Configuration dependence of band-gap narrowing and localization in dilute GaAs 1 − x Bi x alloys

Anion substitution with bismuth (Bi) in III-V semiconductors is an effective method for experimental engineering of the band gap ${E}_{g}$ at low Bi concentrations $(\ensuremath{\le}2%)$, in particular in gallium arsenide (GaAs). The inverse Bi-concentration dependence of ${E}_{g}$ has been found to be linear at low concentrations $x$ and dominated by a valence band defect level anticrossing between As and Bi occupied $p$ levels. Predictive models for the valence band hybridization require a first-principle understanding which can be obtained by density functional theory with the main challenges being the proper description of ${E}_{g}$ and the spin-orbit coupling. By using an efficient method to include these effects, it is shown here that at high concentrations ${E}_{g}$ is modified mainly by a Bi-Bi $p$ orbital interaction and by the large Bi atom-induced strain.
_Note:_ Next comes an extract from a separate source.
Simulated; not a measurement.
{"formula": "PdPt2Cu", "space_group": "P4/mmm", "property": "magnetic ground state among collinear orders", "method": {"name": "r²SCAN", "program": "dft", "known_error": "On metals with no moment on V to Ni or in an f shell in our tests, it told rightly whether a magnet has a net moment or is an antiferromagnet in 4 of 7, gave moments to 7 of 18 that have no magnetic order, and made weak magnets' moments several times too large. Its competing phases and elements may have used any of our builds. Put on one zero, their energies agreed within 0.13 meV per atom in nine of ten, but about one magnetic run in fifty ended in another state."}, "notes": ["The moments are spins alone, and a site's is that within a sphere whose radius is about 0.4 of its atom's shortest bond.", "The values with spin–orbit coupling rest on a further run, with no atom moved and the spins started along c. All the others leave it out."], "caution": "Some of these results are doubtful; see the notes after them.", "structure": {"cell": {"a": 2.742, "c": 7.598}, "sites": [["Pd", "1a", 0, 0, 0], ["Pt", "2h", 0.5, 0.5, 0.2642], ["Cu", "1b", 0, 0, 0.5]], "relaxed_in": "r²SCAN", "starting_structure": "a calculated one, made by putting other elements into a structure from the Materials Project or the Crystallography Open Database and relaxing it with the learned potential PET-OMat"}, "values": {"magnetic_order": "ferromagnetic", "kind_of_order_is_decided_in_this_method": false, "net_moment_μB_per_formula_unit": 0.47, "magnetisation_T": 0.095, "site_moments_μB": {"Pd": 0.18, "Pt": 0.13, "Cu": 0.05}, "spin_polarisation_at_fermi_level_percent": -20, "with_spin_orbit": {"sizes_of_spin_moments_μB": {"Pd": 0.0}, "net_spin_moment_μB_per_formula_unit": 0.0}, "without_it_on_the_same_k_points": {"sizes_of_spin_moments_μB": {"Pd": 0.17}, "net_spin_moment_μB_per_formula_unit": 0.44}, "list_of_orders": [{"order": "parallel spins", "energy_meV_per_magnetic_atom": 0}, {"order": "no moments", "energy_meV_per_magnetic_atom": 0.6}]}, "ground_state": {"method": "r²SCAN", "program": "dft", "energy_above_hull_meV_per_atom": 28}, "notes_on_the_results": {"notes": ["By their coarse meshes of k-points, the list's energies can be several meV off.", "The polarisation is averaged over about 0.1 eV, and is negative since it favours the minority spin.", "Another structure of this formula, one built by analogy with a form of LiPdPt₂, in space group Imma, lies 28 meV per atom below the crystal.", "The magnetic order is undecided, since the lowest states are too close to rank with confidence. One of them has no moments, and the values are for another. DFT often gives a metal weak moments that the real one lacks, so this one's may not be real.", "This is the lowest state found from eight collinear starts. The list's distances and energies, per Pd or Pt atom, are from rougher runs with fewer k-points, on the structure relaxed from parallel spins. With the two compared states relaxed and with the full k-points, the best other state lies 0.5 meV per Pd or Pt atom higher.", "Its states at the Fermi level have no value with spin–orbit coupling, since the ground state and the further runs with it and without it don't all have the same net moment, which may or may not be the coupling's doing.", "The moments vanish in a run with spin–orbit coupling, so the magnetic order that is given may exist only without it."]}}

In particular, we find that at high concentrations, the Bi-Bi interactions depend strongly on model periodic cluster configurations, which are not captured by tight-binding models. Averaging over various configurations supports the defect level broadening picture. This points to the role of different atomic configurations obtained by varying the experimental growth conditions in engineering arsenide band gaps, in particular for telecommunication laser technology.